Suppose that $W_1$ and $W_2$ are both four-dimensional subspaces of a vector space $V$ of dimension seven. Explain why $W_1 \cap W_2 \neq \{0\}$.

Question

Suppose that $W_1$ and $W_2$ are both four-dimensional subspaces of a vector space $V$ of dimension seven. Explain why $W_1 \cap W_2 \neq \{0\}$.

Suppose $W_1\cap W_2 = \{0\}$, since $\dim(W_1+W_2)=\dim(W_1)+\dim(W_2)-\dim(W_1\cap W_2)$ and $\dim(W_1)=\dim(W_2)=4$, $\dim(V)=7$,

$$\dim(W_1+W_2)=\dim(W_1)+\dim(W_2)-\dim(\{0\})=4+4-0= 8 > \dim(V)=7$$ which does not make sense since both $W_1$, $W_2$ are subspaces of $V$. Therefore, $W_1 \cap W_2 \neq \{0\}$

This is how I solved it.

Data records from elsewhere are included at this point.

Estimates, from a fitted model

Columns: ML-estimated band gap energy [electronvolts]; ML-estimated Debye characteristic temperature [K]; ML-estimated incompressibility [GPa]
Al4Br2Cs2Sn, 1.52 200 26.0
FeHfO3, 2.22 420 173
CsGePS5, 3.08 200 17.2
Cs4AlF7, 9.15 200 29.0
BaB2Te4, 1.71 160 22.4
RbHgAsSe3 (No. 14), 1.83 130 18.5
Ga0.36Bi2.64TaO7, 3.27 290 86
CaZr4(CoO4)3, 2.65 570 181
Cd0.38Hg0.62Te, 0.31 140 40.9
CuFeSeO, 0.50 250 64
Na0.2Ca0.8B15, 0.50 1200 181
YGaSi2O7, 6.81 580 158
KAsBr2O, 3.20 150 12.6
CdBrF, 4.72 200 40.4
Ba2GdW0.7Mo0.3O6, 1.66 360 134
Li3TeClO4, 4.45 390 48.7
Re2BrN2F9, 2.54 150 11.6
HgAlPSe, 1.74 240 69
I-42d InCu0.55Ag0.4Te1.7S0.3, 0.91 180 42.8
Li3Bi2I9, 1.84 130 15.3
Ba0.3Sr0.7Al2O4, 6.48 490 93
CaCu2.88Ni0.12Ge4O12, 2.51 670 223
Sr9RuW3C4O22, 2.16 340 74
Cs2KFeCl6, 2.22 170 18.8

Estimates, from a fitted model

Columns: ML-estimated effective mass of electrons [m0]; ML-estimated dielectric constant ε_∞; ML-estimated E_g [electron-volts]; ML-estimated Debye temperature [kelvins]
Y2Se3O9 = 2.01 3.31 4.8 260
FeGaZn3S6 = 7.4 5.7 2.1 320
Cd1.15In0.85Sc0.85Sn0.15O4 = 0.297 4.02 3.6 400
RbAg2I3 = 0.321 3.86 3.3 95
GdFe3(BTe3)4 = 2.39 12.6 0.52 210
GaSb0.1As0.9 = 0.0493 11.6 1.1 330
GeCuS2 = 0.307 8.8 1.9 330
AgGa5Se8 = 0.159 6.8 1.9 230
Sr0.98La0.02SnO3 = 0.377 3.82 4.4 500
LiSe = 0.440 5.6 1.5 260
LiCS = 1.09 3.91 3.5 320
ScFe2TeBr7 = 6.4 4.33 2.3 140
Al0.74In0.26N = 0.304 4.61 3.9 690
Sn0.415Ge0.415V0.155Se2 = 0.92 8.2 1.3 180
MgGeSb2 = 0.074 12.3 0.9 230
Pb0.74Ge0.26Se = 0.082 20.5 0.34 170
Ag0.8Cu0.2InSe2 [I-42d] = 0.076 7.6 1.2 180
ZnGeSb2 [I-42d] = 0.0327 16.2 0.53 260
MgNNa = 0.229 4.20 2.2 590
Pb0.27Sn0.73Se = 0.097 26.7 0.36 200
Eu(AlSe2)2 = 0.53 4.89 2.8 230
Bi9Se14 = 0.124 22.2 0.26 180
mercury(II) nitride (Hg3N2) = 0.181 9.9 0.9 140
zirconium tetraiodide (ZrI4) = 1.85 5.1 2.4 110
Formula; Space group; Theory; Result
Ca₁₂B₁₄O₃₃; I4̄; ML-HSE06; ion-clamped dielectric constant 2.71
FeV₂O₆; P4₂nm; ML-HSE06; ion-clamped dielectric constant 7.55
Mn₅Zn₂Cu₃Po₁₀; P4̄m2; ML-r2SCAN; enthalpy of formation -0.21 eV per atom
Pr₂Ce₂O₇; P4/nmm; ML-r2SCAN; ion-clamped dielectric constant 5.23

{"formula": "Sc₉Fe₃O₂", "sg": "No. 164", "xc": "ML-r2SCAN meta-GGA", "log moment slope with log volume": 1.35}
{"formula": "CdAu2O4", "sg": "Fddd", "xc": "ML-r2SCAN+rVV10 and r2SCAN", "electron Frohlich coupling": 1.40}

## orthorhombic magnesium silicon phosphide [Pmc2$_1$]
ML-r2SCAN meta-GGA results
total (electronic + ionic) dielectric constant: 9.9

## monoclinic LuNb$_3$O$_9$(10-1) surface [P2$_1$/m], from the bulk band edges
ML-HSE06 hybrid DFT results
valence band maximum below the vacuum level: 7.64 eV

## Nb$_{0.7}$Y$_{0.3}$O$_{2.2}$ in contact with In$_2$AsP
ML-r²SCAN with hybrid band edges results
remark: a learned potential made the glass; this method failed a lab check
ΔE$_c$ (barrier for electrons): 1.93 eV

## CuRuSe4 [P21/c], Se migration by the interstitial mechanism, path: the easiest
ML-r²SCAN on a learned potential's paths results
barrier height for migration: 0.30 eV

## FeRhIn2 [I4/mmm], (101) surface
ML-r2SCAN meta-GGA results
electron work function: 4.24 eV

## trigonal AlV$_2$Si$_4$N$_9$(10-10) surface [P3m1]
ML-r2SCAN meta-GGA results
surface energy σ: 2.47 J/m2

## monoclinic Sr$_4$Cu$_2$O$_7$(101) surface [P2$_1$/c]
ML-r²SCAN+U results
surface energy σ: 0.91 J/m2

## hexagonal CaAgP(10-10)/rhombohedral boron subarsenide (0001)
ML-r²SCAN+rVV10 with HSE06 band edges results
barrier height for holes going from CaAgP to B$_6$As: 2.04 eV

Estimates, from a fitted model

ML-estimated Debye temperature [K]:
Mo5Si1.91P1.09: 444
La2VGe10C3: 346
Co0.94Pd0.06Ge2: 389
Lu0.3Br0.7MnSi: 289
HfNbY intermetallic: 212
barium strontium silicide (Ba0.3Sr0.7Si2): 356
EuGa3 intermetallic: 254
Hf2Al3SbRh2Au: 263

ML estimates (not simulated directly).

Formula  Space group  Theory  Remark  Result
a-Nb17.1Si13.4O69.5  -  ML-r2SCAN+rVV10  a learned potential made the glass  material density 3.29 g/cm³
a-Si–La–O–N (35 at.% Si, 4.3 at.% La, 29.1 at.% O and 31.6 at.% N)  -  ML-r2SCAN+rVV10  a learned potential made the glass  energy of formation ΔEf -1.99 eV atom⁻¹
amorphous Ti39Co37Ta16Y8 oxide  -  ML-r2SCAN+rVV10  a learned potential made the glass  energy of formation ΔEf -2.87 eV atom⁻¹
MnV6Zn2Fe2CoPd4  P4mm  ML-r²SCAN  -  shear modulus 64 GPa
tin dioxide (100) [P4_2/mnm]/aluminum phosphide (110) [F-43m]  -  ML-r2SCAN+rVV10  this method failed a lab check  separation work 1.69 J m-2
Ir4Ta3Zr2(110) slab  Pnma  ML-r²SCAN  -  WF 4.10 eV
amorphous SiO2/HfO2 with an oxide layer of 50% Ge and 50% Sm  -  ML-r²SCAN  a learned potential made the glass; this method failed a lab check; the HfO2 is largely crystalline  threshold voltage shift ΔVth -0.263 V
amorphous La84Y9Co7 oxynitride with 66% N  -  ML-r2SCAN+rVV10  a learned potential made the glass  E-modulus 66 GPa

formula  space group  method  remark  top optical phonon [cm-1]
ordered ZnBr0.25Cl1.75  P31m, no. 157  ML-r²SCAN+rVV10  without LO-TO splitting  312
WRe3  P42/mmc  ML-r2SCAN  without LO-TO splitting  227
LiV4AgO11  R3m, no. 160  ML-HSE06  without LO-TO splitting  1039
Ho3Zr2Bi6Br3O16  P2_1/m, no. 11  ML-r2SCAN  without LO-TO splitting  692
Ta4RuP  P4/mcc, no. 124  ML-r2SCAN  without LO-TO splitting  359
ScAl8Ga2P11  Cmc2_1, no. 36  ML-r2SCAN  without LO-TO splitting  456
Sr3Ca2MgSc6O15  P-1  ML-r2SCAN  without LO-TO splitting  664
Cr3H3SiCO6  P-3, no. 147  ML-r²SCAN+U  without LO-TO splitting  3143
Cu2HfO4  I4_1/a, no. 88  ML-r2SCAN  without LO-TO splitting  674
NiAuF5  P-1, no. 2  ML-r2SCAN  without LO-TO splitting  611
MgFeF4  Pnc2, no. 30  ML-r²SCAN+U  without LO-TO splitting  539
Zn4O3(OH)2  P-3m1, no. 164  ML-r²SCAN+D4  without LO-TO splitting  3706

Predictions of a model fitted to DFT (not calculations):

With ML-DFT-r2SCAN, we obtain for LaZr in Pmmn, No. 59 an unscreened plasma frequency of 3.65 eV. Calculations on amorphous As48P42W10 oxide with ML-r2SCAN+rVV10 (remark: a learned potential made the glass) yield a volumetric mass density of 3.79 g/cm^3. Calculations on the cubic SrO(100)/rhombohedral MoS2(0001) heterojunction with ML-r2SCAN+rVV10 with HSE06 band edges yield a valence band offset Ev(SrO) − Ev(MoS2) of 0.09 eV. Calculations on C18H12O14Ni2 in P-1, No. 2 with ML-r2SCAN+rVV10 yield an enthalpy of formation of -0.66 eV atom⁻¹. With ML-DFT-r2SCAN, we obtain for amorphous Si43Mg37Sc20 oxynitride with 17% N (remark: a learned potential made the glass) an estimated bandgap energy with band tails included of 3.42 eV. With an ML model of a dielectric-dependent hybrid+SOC, we obtain for the interface of K0.5Ag0.5NbO3 with LaGaO3 on a (001) YLuO3 substrate (remark: this method failed a lab check) a valence band offset Ev(K0.5Ag0.5NbO3) − Ev(LaGaO3) of 0.40 eV. Calculations on Hf incorporated on the Sc sublattice (HfSc) in Sc10Cr9Sb6O50 in Pba2, No. 32 with an ML model of the study of a defect (r2SCAN, against HSE06's band edges) (remark: further charges may be stable) yield an E_form (mid-gap Fermi level, growth conditions favoring the defect) of -0.16 eV. Calculations on Fm-3m KH(100) on F-43m InSb(110) with ML-r2SCAN+rVV10 with HSE06 band edges yield a valence band offset Ev(KH) − Ev(InSb) of -1.81 eV.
{"compound": "amorphous Zr44Al28La16Y12 oxide", "method": "ML-r2SCAN", "remark": "a learned potential made the glass", "static dielectric constant": 19.5}
{"compound": "amorphous Pb70La30 oxide", "method": "ML-r2SCAN", "remark": "a learned potential made the glass", "static dielectric constant": 19.5}
{"compound": "28In2O3–23.5Ga2O3–25.8ZnO–22.7SnO2 glass (mol%)", "method": "ML-r2SCAN", "remark": "a learned potential made the glass", "static dielectric constant": 14.3}
{"compound": "B0.83La0.17O0.383N0.744 glass", "method": "ML-r2SCAN", "remark": "a learned potential made the glass", "static dielectric constant": 9.6}
{"compound": "amorphous Cu50Pb26Ga24 oxide", "method": "ML-r2SCAN", "remark": "a learned potential made the glass", "static dielectric constant": 15.3}
{"compound": "amorphous Ti55Y39Nb6 oxide", "method": "ML-r2SCAN", "remark": "a learned potential made the glass", "static dielectric constant": 25.0}
{"compound": "amorphous In62Ge22Al16 oxide", "method": "ML-r2SCAN", "remark": "a learned potential made the glass", "static dielectric constant": 13.3}
{"compound": "As62Sn10In7Se21 glass", "method": "ML-r2SCAN", "remark": "a learned potential made the glass", "static dielectric constant": 22.1}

Formula, Space group, Functional, Plasma frequency [eV]
Ca2MgGa3Al4, F-43m, ML-DFT-r2SCAN, 4.5
SrMn2GeN, "Cmcm, #63", ML-DFT-r2SCAN, 1.8
W-Mn-Ir compound W4MnIr3, "I4/mmm, #139", ML-DFT-r2SCAN, 4.8
SrFeO3 (strontium ferrate(IV)), "P6_3/mmc, #194", ML-r²SCAN+U, 1.9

Is it right?

Answer 1

Your proof is fine, but there's no need to use contradiction.

By Grassmann’s formula $$ 7=\dim V\ge\dim(W_1+W_2)=\dim W_1+\dim W_2-\dim(W_1\cap W_2)= 4+4-\dim(W_1\cap W_2) $$ Therefore $$ \dim(W_1\cap W_2)\ge 4+4-7=1 $$

Answer 2

Towards a contradiction, if $W_1\cap W_2=\{0\}$, then the subspace $W_1+W_2$ is in fact a direct sum. What is its dimension?